__What you have to do__. Reproduce word for word, from the entries below, the line with "ScIBr; P2_1/m; mBEEF;", the line with "0.146 states/eV per atom", and every line between them, and nothing more.

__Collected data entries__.
BEGIN
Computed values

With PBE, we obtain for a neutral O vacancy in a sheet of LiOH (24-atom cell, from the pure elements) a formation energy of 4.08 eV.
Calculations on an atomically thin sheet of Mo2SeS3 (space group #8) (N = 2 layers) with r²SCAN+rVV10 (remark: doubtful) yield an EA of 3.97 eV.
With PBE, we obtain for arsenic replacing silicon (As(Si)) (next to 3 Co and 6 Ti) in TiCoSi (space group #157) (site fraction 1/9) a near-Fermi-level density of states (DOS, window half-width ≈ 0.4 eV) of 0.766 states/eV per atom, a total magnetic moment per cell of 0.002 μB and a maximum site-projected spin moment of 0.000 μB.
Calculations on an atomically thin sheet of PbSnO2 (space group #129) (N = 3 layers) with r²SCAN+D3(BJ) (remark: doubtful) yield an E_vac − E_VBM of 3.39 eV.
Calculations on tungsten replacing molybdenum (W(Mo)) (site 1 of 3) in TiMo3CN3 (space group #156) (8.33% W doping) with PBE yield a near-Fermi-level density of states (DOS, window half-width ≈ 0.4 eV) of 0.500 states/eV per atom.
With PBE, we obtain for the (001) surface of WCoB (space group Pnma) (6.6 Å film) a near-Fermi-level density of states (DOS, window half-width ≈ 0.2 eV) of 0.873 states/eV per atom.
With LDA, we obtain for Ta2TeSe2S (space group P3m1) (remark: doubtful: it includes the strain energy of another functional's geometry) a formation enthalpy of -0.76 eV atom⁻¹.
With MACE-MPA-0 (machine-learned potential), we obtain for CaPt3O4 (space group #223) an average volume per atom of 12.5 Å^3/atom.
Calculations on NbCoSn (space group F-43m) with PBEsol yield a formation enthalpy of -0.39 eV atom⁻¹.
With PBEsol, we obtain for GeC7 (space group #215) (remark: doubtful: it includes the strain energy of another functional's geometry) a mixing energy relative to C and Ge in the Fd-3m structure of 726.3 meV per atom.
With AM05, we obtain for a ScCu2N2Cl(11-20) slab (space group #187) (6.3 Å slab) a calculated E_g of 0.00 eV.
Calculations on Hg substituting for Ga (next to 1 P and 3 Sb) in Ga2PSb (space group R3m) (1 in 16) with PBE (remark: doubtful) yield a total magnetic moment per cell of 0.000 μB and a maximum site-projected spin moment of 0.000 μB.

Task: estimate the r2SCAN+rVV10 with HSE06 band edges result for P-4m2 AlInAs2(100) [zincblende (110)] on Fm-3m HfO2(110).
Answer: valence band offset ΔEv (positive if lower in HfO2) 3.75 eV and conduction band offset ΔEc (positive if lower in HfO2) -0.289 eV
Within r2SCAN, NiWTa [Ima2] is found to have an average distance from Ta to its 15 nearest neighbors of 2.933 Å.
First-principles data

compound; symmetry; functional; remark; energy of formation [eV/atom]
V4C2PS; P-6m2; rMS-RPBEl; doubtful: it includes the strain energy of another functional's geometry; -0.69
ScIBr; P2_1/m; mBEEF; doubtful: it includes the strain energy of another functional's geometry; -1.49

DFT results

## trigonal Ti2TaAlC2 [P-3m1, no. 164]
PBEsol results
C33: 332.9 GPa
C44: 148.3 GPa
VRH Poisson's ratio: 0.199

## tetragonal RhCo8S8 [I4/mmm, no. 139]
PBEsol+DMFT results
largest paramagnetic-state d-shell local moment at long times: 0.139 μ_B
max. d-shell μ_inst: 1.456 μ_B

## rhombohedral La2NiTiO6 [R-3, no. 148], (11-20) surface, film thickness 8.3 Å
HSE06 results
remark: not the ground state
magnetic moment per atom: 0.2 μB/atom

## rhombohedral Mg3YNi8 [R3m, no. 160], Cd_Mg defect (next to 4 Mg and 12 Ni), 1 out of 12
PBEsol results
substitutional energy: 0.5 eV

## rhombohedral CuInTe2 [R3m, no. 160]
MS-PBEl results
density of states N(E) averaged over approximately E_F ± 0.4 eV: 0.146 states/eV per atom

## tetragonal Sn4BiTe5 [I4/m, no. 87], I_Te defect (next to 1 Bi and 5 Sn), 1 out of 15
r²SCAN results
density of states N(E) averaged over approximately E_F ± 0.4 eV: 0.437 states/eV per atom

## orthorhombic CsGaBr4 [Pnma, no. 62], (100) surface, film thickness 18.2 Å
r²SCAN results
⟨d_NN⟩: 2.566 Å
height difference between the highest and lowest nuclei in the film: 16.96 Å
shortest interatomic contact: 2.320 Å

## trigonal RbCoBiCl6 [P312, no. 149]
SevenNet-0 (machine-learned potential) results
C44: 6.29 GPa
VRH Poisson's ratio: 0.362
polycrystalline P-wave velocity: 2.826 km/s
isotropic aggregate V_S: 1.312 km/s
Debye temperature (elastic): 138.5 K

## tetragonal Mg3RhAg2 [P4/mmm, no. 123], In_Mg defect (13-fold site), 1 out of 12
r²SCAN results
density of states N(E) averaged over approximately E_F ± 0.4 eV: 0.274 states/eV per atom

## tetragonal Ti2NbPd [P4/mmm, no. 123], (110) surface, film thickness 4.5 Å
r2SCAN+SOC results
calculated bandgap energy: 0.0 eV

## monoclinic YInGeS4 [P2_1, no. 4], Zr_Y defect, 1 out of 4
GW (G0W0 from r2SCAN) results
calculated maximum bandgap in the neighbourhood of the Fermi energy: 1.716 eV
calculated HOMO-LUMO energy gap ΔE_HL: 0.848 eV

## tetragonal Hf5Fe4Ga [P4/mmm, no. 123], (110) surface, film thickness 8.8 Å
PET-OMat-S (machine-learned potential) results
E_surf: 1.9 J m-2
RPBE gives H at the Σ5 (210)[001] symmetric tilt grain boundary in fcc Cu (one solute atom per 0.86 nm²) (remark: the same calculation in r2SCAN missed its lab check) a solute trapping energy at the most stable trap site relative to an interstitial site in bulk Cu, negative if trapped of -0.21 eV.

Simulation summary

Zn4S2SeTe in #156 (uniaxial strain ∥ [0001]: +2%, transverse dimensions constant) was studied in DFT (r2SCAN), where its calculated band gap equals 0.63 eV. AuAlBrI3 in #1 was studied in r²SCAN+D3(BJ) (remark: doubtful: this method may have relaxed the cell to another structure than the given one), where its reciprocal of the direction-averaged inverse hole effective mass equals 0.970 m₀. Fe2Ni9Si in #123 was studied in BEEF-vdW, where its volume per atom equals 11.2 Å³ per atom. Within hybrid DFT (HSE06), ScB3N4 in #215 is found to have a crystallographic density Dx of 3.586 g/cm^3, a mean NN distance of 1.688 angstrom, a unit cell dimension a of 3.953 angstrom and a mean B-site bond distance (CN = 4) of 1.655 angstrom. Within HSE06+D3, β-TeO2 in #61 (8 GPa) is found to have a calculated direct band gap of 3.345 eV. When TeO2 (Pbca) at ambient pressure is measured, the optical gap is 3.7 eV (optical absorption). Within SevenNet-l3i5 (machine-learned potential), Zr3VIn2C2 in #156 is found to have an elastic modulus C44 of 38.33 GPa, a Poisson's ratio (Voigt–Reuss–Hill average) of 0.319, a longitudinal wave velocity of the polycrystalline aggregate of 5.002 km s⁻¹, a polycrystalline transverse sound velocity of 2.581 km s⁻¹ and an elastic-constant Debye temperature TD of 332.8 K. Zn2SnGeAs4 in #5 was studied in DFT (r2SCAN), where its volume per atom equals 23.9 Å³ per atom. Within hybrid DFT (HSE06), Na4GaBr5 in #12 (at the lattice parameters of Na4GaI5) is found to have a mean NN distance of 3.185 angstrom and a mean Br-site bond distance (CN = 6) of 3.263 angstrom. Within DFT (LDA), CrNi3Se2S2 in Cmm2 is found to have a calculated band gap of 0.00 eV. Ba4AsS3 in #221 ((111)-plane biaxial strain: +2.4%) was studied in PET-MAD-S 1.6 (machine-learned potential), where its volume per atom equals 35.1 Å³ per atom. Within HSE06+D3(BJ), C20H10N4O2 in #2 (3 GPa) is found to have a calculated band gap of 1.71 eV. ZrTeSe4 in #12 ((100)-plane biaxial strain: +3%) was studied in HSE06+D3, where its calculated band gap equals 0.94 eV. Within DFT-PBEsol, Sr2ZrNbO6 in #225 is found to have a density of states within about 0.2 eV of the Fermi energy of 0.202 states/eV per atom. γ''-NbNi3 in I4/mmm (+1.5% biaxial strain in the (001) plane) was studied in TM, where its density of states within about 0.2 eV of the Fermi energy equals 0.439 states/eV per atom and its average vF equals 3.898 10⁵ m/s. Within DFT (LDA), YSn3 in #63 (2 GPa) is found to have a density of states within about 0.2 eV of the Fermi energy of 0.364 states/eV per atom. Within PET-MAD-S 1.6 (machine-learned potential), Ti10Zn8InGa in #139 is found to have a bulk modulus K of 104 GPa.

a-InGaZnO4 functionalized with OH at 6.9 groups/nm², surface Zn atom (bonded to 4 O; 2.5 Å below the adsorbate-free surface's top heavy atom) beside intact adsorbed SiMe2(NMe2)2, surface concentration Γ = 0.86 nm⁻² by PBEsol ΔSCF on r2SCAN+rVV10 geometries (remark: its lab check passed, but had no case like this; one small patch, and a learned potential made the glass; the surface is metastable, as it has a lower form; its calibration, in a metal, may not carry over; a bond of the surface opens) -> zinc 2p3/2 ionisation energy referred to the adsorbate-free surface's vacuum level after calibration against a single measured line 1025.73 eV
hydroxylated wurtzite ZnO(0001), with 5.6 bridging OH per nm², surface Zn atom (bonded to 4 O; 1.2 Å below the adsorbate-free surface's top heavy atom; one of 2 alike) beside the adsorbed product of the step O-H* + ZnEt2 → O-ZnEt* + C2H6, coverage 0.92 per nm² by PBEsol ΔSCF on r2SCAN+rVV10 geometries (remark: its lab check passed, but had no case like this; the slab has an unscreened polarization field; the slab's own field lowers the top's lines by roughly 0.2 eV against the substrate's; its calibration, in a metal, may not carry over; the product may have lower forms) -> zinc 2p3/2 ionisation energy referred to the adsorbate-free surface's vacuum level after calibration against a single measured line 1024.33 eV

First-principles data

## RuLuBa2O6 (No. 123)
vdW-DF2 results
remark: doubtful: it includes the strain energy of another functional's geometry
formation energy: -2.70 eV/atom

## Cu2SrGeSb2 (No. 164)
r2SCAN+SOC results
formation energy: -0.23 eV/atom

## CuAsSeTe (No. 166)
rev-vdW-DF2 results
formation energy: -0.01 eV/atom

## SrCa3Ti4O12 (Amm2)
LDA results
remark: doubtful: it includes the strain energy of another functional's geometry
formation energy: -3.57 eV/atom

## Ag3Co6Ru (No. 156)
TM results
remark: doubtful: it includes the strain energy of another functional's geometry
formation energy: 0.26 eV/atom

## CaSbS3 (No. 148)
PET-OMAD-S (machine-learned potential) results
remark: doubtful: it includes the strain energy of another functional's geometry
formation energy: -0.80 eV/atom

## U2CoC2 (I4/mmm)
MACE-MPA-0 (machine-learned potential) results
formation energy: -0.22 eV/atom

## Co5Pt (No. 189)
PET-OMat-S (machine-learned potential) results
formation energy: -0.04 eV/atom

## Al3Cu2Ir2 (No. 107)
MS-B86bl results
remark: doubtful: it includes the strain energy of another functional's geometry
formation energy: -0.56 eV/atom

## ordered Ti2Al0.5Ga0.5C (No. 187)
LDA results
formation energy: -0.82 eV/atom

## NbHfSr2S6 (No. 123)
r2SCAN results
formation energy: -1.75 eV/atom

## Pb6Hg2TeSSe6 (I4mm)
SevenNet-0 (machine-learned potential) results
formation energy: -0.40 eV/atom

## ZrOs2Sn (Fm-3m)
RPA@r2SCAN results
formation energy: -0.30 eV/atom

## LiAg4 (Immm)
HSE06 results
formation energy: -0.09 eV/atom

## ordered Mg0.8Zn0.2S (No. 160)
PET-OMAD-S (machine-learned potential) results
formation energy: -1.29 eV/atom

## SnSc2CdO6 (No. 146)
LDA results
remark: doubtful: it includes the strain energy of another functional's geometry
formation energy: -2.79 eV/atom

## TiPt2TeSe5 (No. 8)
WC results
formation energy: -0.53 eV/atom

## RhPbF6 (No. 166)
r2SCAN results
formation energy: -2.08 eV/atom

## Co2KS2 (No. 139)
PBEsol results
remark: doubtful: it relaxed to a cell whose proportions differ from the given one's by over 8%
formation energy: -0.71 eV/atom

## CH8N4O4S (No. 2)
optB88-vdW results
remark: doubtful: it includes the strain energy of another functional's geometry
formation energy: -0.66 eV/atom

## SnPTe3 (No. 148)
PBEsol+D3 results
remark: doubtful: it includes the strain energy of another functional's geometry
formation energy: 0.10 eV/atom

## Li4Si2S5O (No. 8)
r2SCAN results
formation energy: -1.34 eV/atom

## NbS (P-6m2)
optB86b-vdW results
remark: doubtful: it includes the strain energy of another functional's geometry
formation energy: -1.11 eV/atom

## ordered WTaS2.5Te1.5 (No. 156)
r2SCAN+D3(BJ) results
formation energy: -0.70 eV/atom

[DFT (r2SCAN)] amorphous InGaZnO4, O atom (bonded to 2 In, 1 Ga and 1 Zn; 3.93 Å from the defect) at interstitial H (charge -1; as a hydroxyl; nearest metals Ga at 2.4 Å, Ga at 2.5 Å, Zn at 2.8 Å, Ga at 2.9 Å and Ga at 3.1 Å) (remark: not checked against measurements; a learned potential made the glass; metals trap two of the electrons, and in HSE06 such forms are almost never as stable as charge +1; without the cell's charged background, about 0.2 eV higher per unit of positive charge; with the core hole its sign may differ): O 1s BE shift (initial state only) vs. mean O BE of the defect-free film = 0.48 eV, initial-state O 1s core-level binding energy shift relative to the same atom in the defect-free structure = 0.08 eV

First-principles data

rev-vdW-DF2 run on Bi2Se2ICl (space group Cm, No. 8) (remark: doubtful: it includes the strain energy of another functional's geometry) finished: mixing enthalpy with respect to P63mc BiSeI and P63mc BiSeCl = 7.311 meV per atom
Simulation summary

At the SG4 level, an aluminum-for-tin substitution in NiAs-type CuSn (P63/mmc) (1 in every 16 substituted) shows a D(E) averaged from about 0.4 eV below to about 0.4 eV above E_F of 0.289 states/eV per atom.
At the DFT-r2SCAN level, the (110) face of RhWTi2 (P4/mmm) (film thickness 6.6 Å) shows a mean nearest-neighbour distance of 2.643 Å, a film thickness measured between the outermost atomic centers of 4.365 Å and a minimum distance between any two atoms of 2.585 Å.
END
__Response to this task__.
ScIBr; P2_1/m; mBEEF; doubtful: it includes the strain energy of another functional's geometry; -1.49

DFT results

## trigonal Ti2TaAlC2 [P-3m1, no. 164]
PBEsol results
C33: 332.9 GPa
C44: 148.3 GPa
VRH Poisson's ratio: 0.199

## tetragonal RhCo8S8 [I4/mmm, no. 139]
PBEsol+DMFT results
largest paramagnetic-state d-shell local moment at long times: 0.139 μ_B
max. d-shell μ_inst: 1.456 μ_B

## rhombohedral La2NiTiO6 [R-3, no. 148], (11-20) surface, film thickness 8.3 Å
HSE06 results
remark: not the ground state
magnetic moment per atom: 0.2 μB/atom

## rhombohedral Mg3YNi8 [R3m, no. 160], Cd_Mg defect (next to 4 Mg and 12 Ni), 1 out of 12
PBEsol results
substitutional energy: 0.5 eV

## rhombohedral CuInTe2 [R3m, no. 160]
MS-PBEl results
density of states N(E) averaged over approximately E_F ± 0.4 eV: 0.146 states/eV per atom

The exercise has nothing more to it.